It's been a great year for Indian equity markets. From despair to euphoria, the markets have bounced back and have managed to woo retail investors back. However, what goes up, especially if it goes up too fast, must come down. New Government and some developments on the policy front do support a rise in markets. But these are definitely not good enough to support the life time highs that markets have been touching. While markets have been too euphoric to take notice of such warning signs, with the start of the earnings season, some real sense seems to be kicking in. No wonder, markets are nervous and on a slippery note.
However, this we believe is a good time to revisit Warren Buffet's approach of investing - "Be fearful when others are greedy, and be greedy when others are fearful." Any correction at these levels will be a great opportunity to buy the stocks of good businesses at reasonable valuations. However, to benefit from that approach, investors need to shut the noises coming from all the quarters. And one of the best ways to do this is to adopt bottom up approach of investing. As such, the questions you should be asking should be about fundamentals and valuations and intrinsic values.

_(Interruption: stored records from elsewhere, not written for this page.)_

## NiAl (C2/m), (100) surface, 21.4 Å film
r2SCAN+rVV10 results
E$_{vac}$ − E$_{F}$: 4.61 eV
expt.: NiAl (CsCl structure (B2), Pm-3m): work function 4.81 eV ((110) face, photoemission low-energy cutoff)

## orthorhombic TiGeSi (Fdd2), (100) face, 6.1 Å slab
DFT-PBE results
E$_{vac}$ − E$_{F}$: 4.00 eV

## monoclinic TaFeSe$_{4}$ (Cm), sheet, number of layers: 4
r2SCAN+rVV10 results
remark: doubtful
E$_{vac}$ − E$_{F}$: 5.05 eV

## columbium carbide, (001) film, around 11 angstroms thick, outermost niobium swapped out for molybdenum
DFT-PBE results
E$_{vac}$ − E$_{F}$: 4.27 eV

## orthorhombic YGe$_{3}$ (Cmcm), (001) face, 9.7 Å slab
DFT-PBEsol results
E$_{vac}$ − E$_{F}$: 4.04 eV

## tetragonal AlCo$_{2}$Ti (P4/mmm), (110) face, 4.1 Å slab
DFT (LDA) results
E$_{vac}$ − E$_{F}$: 4.73 eV

## TiRuO4 (Cmmm), (100) surface, 6.5 Å film
DFT-PBEsol results
E$_{vac}$ − E$_{F}$: 5.85 eV

## rhombohedral iron palladium (R$\bar{3}$m), (11$\bar{2}$0) face, 8.0 Å slab
DFT (LDA) results
E$_{vac}$ − E$_{F}$: 4.61 eV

crystal & space group & system & method & coherence fraction κ_C/κ_L at 300 K (MLIP, BTE) [%] & fraction of the scattering of heat-carrying phonons arising from four-phonon (4ph) processes at 300 K in a Boltzmann transport calculation with a machine learning interatomic potential (MLIP) [%] & MLIP-BTE mean free path Λ_50 at 50% thermal conductivity accumulation at 300 K [nm] & lattice thermal conductivity along the a axis at 300 K from the Boltzmann transport equation with a machine learning interatomic potential [W/mK] & κ_ph,b (300 K, MLIP + BTE) [W/mK] & c-axis lattice thermal conductivity at 300 K from the Boltzmann transport equation with a machine-learned potential [W/mK] \\
\hline
C2MoZr & P6_3/mmc & temperature: 300 & Boltzmann equation in PET-MAD, on a structure that the potential relaxed and DFT didn't & 1.00 & 16.0 & 36.8 & 21.20 & 21.20 & 15.96 \\
MgRuSe4 & P2_1/c & temperature: 300 & Boltzmann equation in PET-MAD, on a structure that the potential relaxed and DFT didn't & 2.06 & 4.9 & 36.5 & 6.32 & 7.49 & 7.42 \\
Simulation summary

1. MgCoMn3O8 (C2/m, no. 12): r2SCAN+U site moments (Co) 0.06 μB
2. Cs2CaCdCl6 (Fm-3m, no. 225): r2SCAN+rVV10 nearest neighbours (Cd–Cl) 2.61 Å, nearest neighbours (Ca–Cl) 2.68 Å, nearest neighbours (Cs–Cl) 3.74 Å
3. La8Cu2Zn (C2/m, no. 12): r2SCAN permittivity at 633 nm (ε1) -13, permittivity at 633 nm (ε2) 24
4. Fr3Sb (P6_3/mmc, no. 194), 121Sb Mössbauer resonance: r2SCAN+rVV10 isomer shift against InSb (Sb) 0.39 mm/s, quadrupole coupling (Sb) -1.25 mm/s, field gradient Vzz (Sb) 2.86 ×10²¹ V/m², field gradient's asymmetry (Sb) 0.00
5. C12H14Cl4N4O2Pt (P-1): r2SCAN shifted to the HSE06 gap with spin–orbit coupling computed onset above band gap 0.04 eV, onset of direct absorption at 10 per μm 2.63 eV, direct absorption at 589 nm 0.00 per μm, efficiency of an ideal solar cell 0.5 μm thick by direct absorption 10.5 %
6. ThNH (F-43m, no. 216): r2SCAN mean electron effective mass 0.68 electron masses
7. CaGe3Cl8 (Cm, no. 8): HSE06 computed least direct gap 3.03 eV, computed band gap with spin-orbit coupling 2.97 eV
8. WCrRuPt (Pmmm, no. 47): r2SCAN interband ε2 (3 eV) 27, interband ε2 (5 eV) 10
9. Rb5PtAs2 (P6_3/mmc, no. 194): r2SCAN+rVV10 bulk modulus 18 GPa
10. Ca3Ag4Si2 (C2/m, no. 12): r2SCAN volume 23 Å³ per atom
11. V6PdSn (Pm-3, no. 200): r2SCAN field gradient Vzz (V) 1.68 ×10²¹ V/m², field gradient's asymmetry (V) 0.79, quadrupole coupling size (V) 2.11 MHz, highest NQR line (V) 0.421 MHz, field gradient Vzz (Pd) 2.18 ×10²¹ V/m², field gradient's asymmetry (Pd) 0.00
12. K2Gd4Cu4S9 (C2/m, no. 12): r2SCAN formation energy -1.6 eV per atom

Simulation summary

Compound  Symmetry  Theory  Energy above the rivals' mixture by the RPA [meV per atom]
rhombohedral Sb2Se2S  R-3m  the RPA on the rivals' mixture (on r²SCAN's orbitals)  36
hexagonal BiCuCa  P63/mmc  the RPA on the rivals' mixture (on r²SCAN's orbitals)  -25
InSn3Te4  P4/mmm  the RPA on the rivals' mixture (on r²SCAN's orbitals)  26
Hf5CN4  R-3m  the RPA on the rivals' mixture (on r²SCAN's orbitals)  23
Ag2HgSiTe2Se2  C2  the RPA on the rivals' mixture (on r²SCAN's orbitals)  65
monoclinic HgCa2Se3  Cc  the RPA on the rivals' mixture (on r²SCAN's orbitals)  270
orthorhombic Ni4Sr3Ge4  Immm  the RPA on the rivals' mixture (on r²SCAN's orbitals)  29
HfB12  Fm-3m  the RPA on the rivals' mixture (on r²SCAN's orbitals)  60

Calculated properties

GaP (space group C2/m) by r2SCAN => volume 20.3 Å³/atom; vs experimental value: GaP (F-43m): volume = 20.24 Å³/atom (diffraction)
ScAl$_{3}$O$_{6}$ (space group R3) by PBEsol => volume 9.2 Å³/atom
zinc-blende CdS (space group F-43m) by PBE+U => volume 26.1 Å³/atom; vs experimental value: volume = 24.81 Å³/atom (diffraction)
TiCuSb (space group P6$_{3}$/mmc) by PBE => volume 17.1 Å³/atom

Computed values

| Crystal | Symmetry | System | Method | Remark | Isotropic hyperfine parameter A$_{iso}$ of ¹⁴N [MHz] | ¹⁴N dipolar HFCC A$_{dip}$ (A∥ = A$_{iso}$ + 2A_dip) [MHz] | Quadrupolar coupling constant C$_{Q}$ for nitrogen-14 [MHz] | Spin density integrated over the atom's Voronoi cell [electrons] |
|---|---|---|---|---|---|---|---|---|
| β-Si$_{3}$N$_{4}$ | P6$_{3}$/m, hexagonal | defect pair of a P-for-Si substitution and a B-for-Si substitution, charge -1, spin 1/2, about C1 symmetry, nucleus: N with 1 P at 1.72 Å and 2 Si at 1.74 to 1.75 Å, 1.72 Å from the atom with the most spin | DD-PBE0 on HSE06 geometries | this charge is never the stable one | 26.6 | 3.15 | -3.21 | 0.075 |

First-principles data

We ran PBE on cubic Ni3Sn in Fm-3m, no. 225 and found that its a is 5.938 Å, its density is 9.351 g cm⁻³ and its nearest-neighbor distance averaged over all atoms is 2.571 Å. As measured, it has a = 5.98 Å (Fe3Al type (D0_3)).
When Ba2GaSbO6 in P4/mmm is calculated with MACE-MPA-0 (machine-learned potential), the Voigt–Reuss–Hill shear modulus is 77.12 GPa, the Hill-averaged Young's modulus is 191.0 GPa, the C11 is 244.2 GPa, the C12 is 85.65 GPa, the C13 is 81.01 GPa and the C33 is 147.0 GPa.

Calculated properties

- ZnBeSe2 in P3m1: DFT (r2SCAN) r2SCAN gap without SOC 2.86 eV
- Na8GeO6 in P63cm, hexagonal: DFT (r2SCAN) r2SCAN gap without SOC 2.16 eV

* trigonal ordered In0.5Ga0.5P (No. 156), neutral P-on-Ga antisite defect (site 1 of 3), 36-atom supercell: DFT-PBE mean outward relaxation of the nearest neighbours around the defect 0.026 angstrom, maximum displacement of a host atom from its unrelaxed position 0.138 angstrom
* orthorhombic Cu2O3Sr (No. 59): WC DOS within ~0.4 eV of E_F 0.316 states/eV per atom
* ordered GaTe0.125Se0.375S0.5, free-standing 2D crystal: DFT (r2SCAN) enthalpy of mixing from the two-dimensional end members Ga2SeS and Ga2TeS of the same structure type 3.253 meV/atom
* MnSb2Se4 (P-1), neutral Sb interstitial, 28-atom cell: DFT (LDA) (remark: not the ground state; doubtful: the cell, or its vacuum, may be too small for this result) DOS within ~0.4 eV of E_F 0.167 states/eV per atom, DOS spin polarization near E_F 64.45 %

First-principles data

Na6Si2S7 (C2/c) by r2SCAN → formation enthalpy -1.25 eV/atom
Pd2PtCu (Cmmm) by r2SCAN → interband ε2 at 0.5 eV 109, interband ε2 at 0.75 eV 53, interband ε2 at 1 eV 35, interband ε2 at 1.25 eV 25, interband ε2 at 1.5 eV 21, interband ε2 at 2 eV 16
Sr2Cu4AuAs3 (P-4m2) by r2SCAN → N(EF) with SOC 0.26 per eV per atom
K2PuBr6 (C2/m) by r2SCAN+U → formation enthalpy -1.81 eV/atom
Ni15O28 (P-1) by r2SCAN+U → me* (5° from a*) 1.9 m0, electron effective mass at 26° from the b axis 2.2 m0, electron mass 26° off the ab-plane normal 3.9 m0
Y3RhAu (P21/c) by r2SCAN → DOS at the Fermi level 0.73 per eV per atom
Sr2P4O12·6H2O (P-1) by r2SCAN shifted to the HSE06 gap → long-wavelength refractive index 1.54, ε∞ 2.36, refractive index at 589 nm 1.55, birefringence Δn at long wavelengths 0.027, birefringence at a wavelength of 589 nm 0.028, Vd 85
V11Ru (Immm), 99Ru Mössbauer resonance by r2SCAN → δ(Ru) relative to metallic Ru 0.27 mm/s, Ru quadrupole coupling constant -0.06 mm/s, zz component of the Ru electric-field-gradient tensor in its principal axis system -0.81 ×10²¹ V/m², EFG asymmetry parameter η at the Ru site 0.67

An important thing to remember that it is earnings of the company that will determine valuations and hence your returns in equity investments in the long run. But since predicting earnings is no easy task, a focus on creating safety levers and maintaining margin of safety will serve investors better. Once you choose a solid investing philosophy and have guts to stick to it, you can hope to earn good returns overtime without bothering too much about RBI policies, economic data and the deluge of information thrown by the business channels.